Location: Glen Coe
Map: OS Landranger 41, (GR 111518)
Distance: 10 miles (16km)
Time: 6 hours 30 minutes
Terrain: tracks and paths
Sgor na h-Ulaidh lies on the south-western fringes of Glen Coe and is visible from only a short stretch of the main road at the glens’s very western end. It doesn’t have the grandeur of the glen’s giants, but it offers new perspectives on surrounding peaks.
The route starts from the track signposted Glencoe Mountain Cottages and Gleann Leac na Muidhe at the glen’s western end, where the road bends right for the long straight past the visitor centre. Parking is possible below sheep pens on the right before the right bend.
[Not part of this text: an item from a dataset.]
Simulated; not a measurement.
{"material": "amorphous Ca₀.₅Ti₀.₅O₁.₀₉N₀.₂₇ on 4H-SiC", "family": "amorphous insulators on GaN and silicon carbide", "design": {"channel": "4H-SiC", "host": "Ti", "guest": "Ca", "share": 0.5, "nitrogen": 0.2}, "what": "one periodic stack of amorphous Ca₀.₅Ti₀.₅O₁.₀₉N₀.₂₇ and 4H-SiC(0001), with two interfaces", "formula": "Ca22Ti22C120H24N14O57Si120", "method": "Quenched from the melt with the learned potential PET-MAD, and partly relaxed in r²SCAN with the channel's inner planes held. The barriers use this stack's line-up, HSE06 edges for the channel, and dielectric-dependent PBE0 edges for the vibrating glass. The channel is two mirrored halves, whose backs are capped with hydrogen and face each other across a gap.", "check_against_measurements": {"summary": "Barriers for holes were compared with 18 photoemission values from three groups, mostly of simple oxides on GaN. A change of insulator within one group's values was 0.63 eV off, against 1.03 eV for predicting no change, but among the metal oxides alone it was hardly better than predicting no change. Barriers for electrons failed the same check (1.6 eV off, no better than no change), and oxynitrides, the interface's own dipole and the other properties are unchecked.", "properties": {"barrier for holes": {"bar": "missed, with an error in a change of 0.63 eV, where 0.5 was allowed and predicting no change gives 1.03", "least_change_taken_as_resolved": "0.65 eV"}}, "failed": {"barrier for electrons": "an error in a change of 1.63 eV, against a bar of 0.50 and 1.60 for predicting no change"}}, "known_limit": "Against 12 measured cases on GaN and SiC, ten of this method's conduction edges were within about 0.8 eV, as often high as low. MgO's was about 3 eV too low, and that of an oxide of Al and Ti 1.5 eV too high. So a change in the barrier for electrons between insulators was no better than predicting none.", "caveats": ["By our own rule, a cell is partly crystallised if its cations' strongest Bragg peak is over half a perfect crystal's. Glassy ones have 0.15 to 0.4 of it, and some lie between.", "The hybrid's gaps of these glasses can miss those of real films by about 2 eV either way. Silica's is 9.9 eV against a measured 8.9 (Afanas'ev and Stesmans, 2000), and MgO's barriers on GaN are 2.3 eV for holes and 0.1 for electrons, against a measured 1.2 and 2.8 (Supardan and colleagues, 2019)."], "quench_ps": 14.1, "partly_crystallised": false, "strongest_bragg_peak_of_the_cations": 0.231, "barriers_ev": {"electrons": -0.288, "holes": 1.727}, "r2scan_gap_at_one_k_point_ev": 1.459, "largest_force_left_ev_angstrom": 0.234, "structure_from_learned_potential": {"lattice_angstrom": [[9.228, 5.328, 0.0], [-9.228, 5.328, 0.0], [0.0, 0.0, 46.095]], "sites_fractional": [["Si", 0.0071, 0.5102, 0.5933], ["Si", 0.1688, 0.8373, 0.5942], ["Si", 0.0024, 0.0014, 0.5938], ["Si", 0.1693, 0.3329, 0.5966], ["Si", 0.3375, 0.6734, 0.5951], ["Si", 0.3353, 0.1679, 0.5946], ["Si", 0.5039, 0.4965, 0.5966], ["Si", 0.6698, 0.8376, 0.5954], ["Si", 0.5023, 0.0106, 0.5949], ["Si", 0.6789, 0.3363, 0.5954], ["Si", 0.8361, 0.671, 0.5955], ["Si", 0.8329, 0.1621, 0.5934], ["C", 0.1733, 0.6729, 0.5801], ["C", 0.3331, 0.0022, 0.5806], ["C", 0.1688, 0.1693, 0.5809], ["C", 0.3361, 0.5023, 0.5833], ["C", 0.5035, 0.8387, 0.582], ["C", 0.5054, 0.3328, 0.5817], ["C", 0.6671, 0.6682, 0.5822], ["C", 0.8354, 0.9986, 0.5801], ["C", 0.6715, 0.1686, 0.58], ["C", 0.8392, 0.5069, 0.5808], ["C", 0.0021, 0.8354, 0.5806], ["C", 0.0023, 0.336, 0.5825], ["Si", 0.168, 0.668, 0.5396], ["Si", 0.3331, 0.0005, 0.5399], ["Si", 0.1671, 0.1673, 0.54], ["Si", 0.3337, 0.5002, 0.5409], ["Si", 0.5006, 0.8342, 0.5405], ["Si", 0.501, 0.3332, 0.5405], ["Si", 0.6666, 0.6668, 0.5407], ["Si", 0.8332, 0.9991, 0.5396], ["Si", 0.6672, 0.167, 0.5398], ["Si", 0.8341, 0.5014, 0.54], ["Si", 0.0002, 0.8335, 0.5399], ["Si", 0.0004, 0.3337, 0.5405], ["C", 0.1667, 0.5, 0.5264], ["C", 0.3333, 0.8333, 0.5264], ["C", 0.1667, 1.0, 0.5264], ["C", 0.3333, 0.3333, 0.5264], ["C", 0.5, 0.6667, 0.5264], ["C", 0.5, 0.1667, 0.5264], ["C", 0.6667, 0.5, 0.5264], ["C", 0.8333, 0.8333, 0.5264], ["C", 0.6667, 1.0, 0.5264], ["C", 0.8333, 0.3333, 0.5264], ["C", 0.0, 0.6667, 0.5264], ["C", 0.0, 0.1667, 0.5264], ["Si", 0.1667, 0.5, 0.4853], ["Si", 0.3333, 0.8333, 0.4853], ["Si", 0.1667, 1.0, 0.4853], ["Si", 0.3333, 0.3333, 0.4853], ["Si", 0.5, 0.6667, 0.4853], ["Si", 0.5, 0.1667, 0.4853], ["Si", 0.6667, 0.5, 0.4853], ["Si", 0.8333, 0.8333, 0.4853], ["Si", 0.6667, 1.0, 0.4853], ["Si", 0.8333, 0.3333, 0.4853], ["Si", 0.0, 0.6667, 0.4853], ["Si", 0.0, 0.1667, 0.4853], ["C", 0.1667, 0.6667, 0.4716], ["C", 0.3333, 0.0, 0.4716], ["C", 0.1667, 0.1667, 0.4716], ["C", 0.3333, 0.5, 0.4716], ["C", 0.5, 0.8333, 0.4716], ["C", 0.5, 0.3333, 0.4716], ["C", 0.6667, 0.6667, 0.4716], ["C", 0.8333, 0.0, 0.4716], ["C", 0.6667, 0.1667, 0.4716], ["C", 0.8333, 0.5, 0.4716], ["C", 0.0, 0.8333, 0.4716], ["C", 0.0, 0.3333, 0.4716], ["Si", 0.1667, 0.6667, 0.4306], ["Si", 0.3333, 0.0, 0.4306], ["Si", 0.1667, 0.1667, 0.4306], ["Si", 0.3333, 0.5, 0.4306], ["Si", 0.5, 0.8333, 0.4306], ["Si", 0.5, 0.3333, 0.4306], ["Si", 0.6667, 0.6667, 0.4306], ["Si", 0.8333, 0.0, 0.4306], ["Si", 0.6667, 0.1667, 0.4306], ["Si", 0.8333, 0.5, 0.4306], ["Si", 0.0, 0.8333, 0.4306], ["Si", 0.0, 0.3333, 0.4306], ["C", 1.0, 0.5, 0.4171], ["C", 0.1667, 0.8333, 0.4171], ["C", 0.0, 0.0, 0.4171], ["C", 0.1667, 0.3333, 0.4171], ["C", 0.3333, 0.6667, 0.4171], ["C", 0.3333, 0.1667, 0.4171], ["C", 0.5, 0.5, 0.4171], ["C", 0.6667, 0.8333, 0.4171], ["C", 0.5, 1.0, 0.4171], ["C", 0.6667, 0.3333, 0.4171], ["C", 0.8333, 0.6667, 0.4171], ["C", 0.8333, 0.1667, 0.4171], ["Si", 1.0, 0.5, 0.376], ["Si", 0.1667, 0.8333, 0.376], ["Si", 0.0, 0.0, 0.376], ["Si", 0.1667, 0.3333, 0.376], ["Si", 0.3333, 0.6667, 0.376], ["Si", 0.3333, 0.1667, 0.376], ["Si", 0.5, 0.5, 0.376], ["Si", 0.6667, 0.8333, 0.376], ["Si", 0.5, 1.0, 0.376], ["Si", 0.6667, 0.3333, 0.376], ["Si", 0.8333, 0.6667, 0.376], ["Si", 0.8333, 0.1667, 0.376], ["C", 0.1667, 0.6667, 0.3623], ["C", 0.3333, 0.0, 0.3623], ["C", 0.1667, 0.1667, 0.3623], ["C", 0.3333, 0.5, 0.3623], ["C", 0.5, 0.8333, 0.3623], ["C", 0.5, 0.3333, 0.3623], ["C", 0.6667, 0.6667, 0.3623], ["C", 0.8333, 0.0, 0.3623], ["C", 0.6667, 0.1667, 0.3623], ["C", 0.8333, 0.5, 0.3623], ["C", 0.0, 0.8333, 0.3623], ["C", 0.0, 0.3333, 0.3623], ["H", 0.1667, 0.6667, 0.3391], ["H", 0.3333, 0.0, 0.3391], ["H", 0.1667, 0.1667, 0.3391], ["H", 0.3333, 0.5, 0.3391], ["H", 0.5, 0.8333, 0.3391], ["H", 0.5, 0.3333, 0.3391], ["H", 0.6667, 0.6667, 0.3391], ["H", 0.8333, 0.0, 0.3391], ["H", 0.6667, 0.1667, 0.3391], ["H", 0.8333, 0.5, 0.3391], ["H", 0.0, 0.8333, 0.3391], ["H", 0.0, 0.3333, 0.3391], ["Si", 0.9979, 0.4998, 0.9984], ["Si", 0.1551, 0.827, 0.0002], ["Si", 0.9735, 0.9773, 0.0044], ["Si", 0.1621, 0.3382, 0.9968], ["Si", 0.3339, 0.6683, 0.997], ["Si", 0.316, 0.1544, 0.9983], ["Si", 0.4947, 0.4968, 0.9994], ["Si", 0.6838, 0.8322, 0.0026], ["Si", 0.5057, 0.0099, 0.9948], ["Si", 0.668, 0.3442, 0.9993], ["Si", 0.8314, 0.6895, 0.0023], ["Si", 0.8334, 0.1615, 0.0004], ["C", 0.1661, 0.665, 0.0126], ["C", 0.3295, 0.9949, 0.0118], ["C", 0.1513, 0.1606, 0.0114], ["C", 0.3295, 0.4998, 0.0124], ["C", 0.5067, 0.8367, 0.0098], ["C", 0.4907, 0.3267, 0.0123], ["C", 0.6569, 0.6582, 0.0161], ["C", 0.828, 0.0024, 0.0181], ["C", 0.6695, 0.174, 0.0121], ["C", 0.8357, 0.5123, 0.012], ["C", 0.0015, 0.8331, 0.0178], ["C", 0.9968, 0.3341, 0.0128], ["Si", 0.1668, 0.666, 0.0539], ["Si", 0.3335, 0.9993, 0.0534], ["Si", 0.1639, 0.166, 0.0538], ["Si", 0.3323, 0.5001, 0.0537], ["Si", 0.5014, 0.8343, 0.0531], ["Si", 0.4979, 0.3314, 0.0538], ["Si", 0.6645, 0.6646, 0.056], ["Si", 0.8325, 0.0009, 0.057], ["Si", 0.6667, 0.1676, 0.0536], ["Si", 0.8343, 0.5027, 0.0541], ["Si", 0.0008, 0.8331, 0.0569], ["Si", 0.9999, 0.3338, 0.054], ["C", 0.1667, 0.5, 0.0682], ["C", 0.3333, 0.8333, 0.0682], ["C", 0.1667, 1.0, 0.0682], ["C", 0.3333, 0.3333, 0.0682], ["C", 0.5, 0.6667, 0.0682], ["C", 0.5, 0.1667, 0.0682], ["C", 0.6667, 0.5, 0.0682], ["C", 0.8333, 0.8333, 0.0682], ["C", 0.6667, 1.0, 0.0682], ["C", 0.8333, 0.3333, 0.0682], ["C", 0.0, 0.6667, 0.0682], ["C", 0.0, 0.1667, 0.0682], ["Si", 0.1667, 0.5, 0.1092], ["Si", 0.3333, 0.8333, 0.1092], ["Si", 0.1667,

Walk down the road and across the bridge over the Allt na Muidhe to gain the track and follow it south up the Gleann Leac-na Muidhe. Almost immediately, an impressive craggy face fills the upper glen, but this is Creag Bhan, an outlier of the Corbett Meall Lighiche. Sgor na h-Ulaidh is hidden behind. However. the finest view is east up Glen Coe, revealing the Aonach Eagach in all its notched glory.
Shortly after crossing the bridge to the south side of the river, a sign requests you make a diversion to a path on the left. This avoids passing through holiday chalets but it is fairly muddy. If the mire gets too deep you would be better on the track.
The diversion regains the track beyond, which is followed past a byre to where it ends at a conifer plantation. A path leads up beside the Allt na Muidhe into the narrow glen, passing below Creag Bhan to reveal the north corrie of Sgor na h-Ulaidh and Stob an Fhuarain to its east.
These two peaks present a steep face with no obvious path, but the hillside leading to the col immediately north of Stob an Fhuarain is grassy and is the line of ascent. Follow the path to where it fades, then gain the hillside and follow it to the col.
The route climbs over Stob an Fhuarain then ascends the steep rocky east ridge of Sgor na h-Ulaidh to the summit. Ben Nevis is clear to the north, Bidean nam Bian dominates the view to the east, while the view south offers a magnificent landscape past Beinn Fionnlaidh to the high peaks of Loch Etive and Cruachan. The view west reveals the extent of Beinn a’ Bheithir’s summit ridge.
Some guidebooks suggest continuing over Corr na Beinn to the south-west and descending its north face to the col below Meall Lighiche, but this cannot be recommended as the best route is difficult to find and the terrain steep and rocky. The best descent is the line of ascent.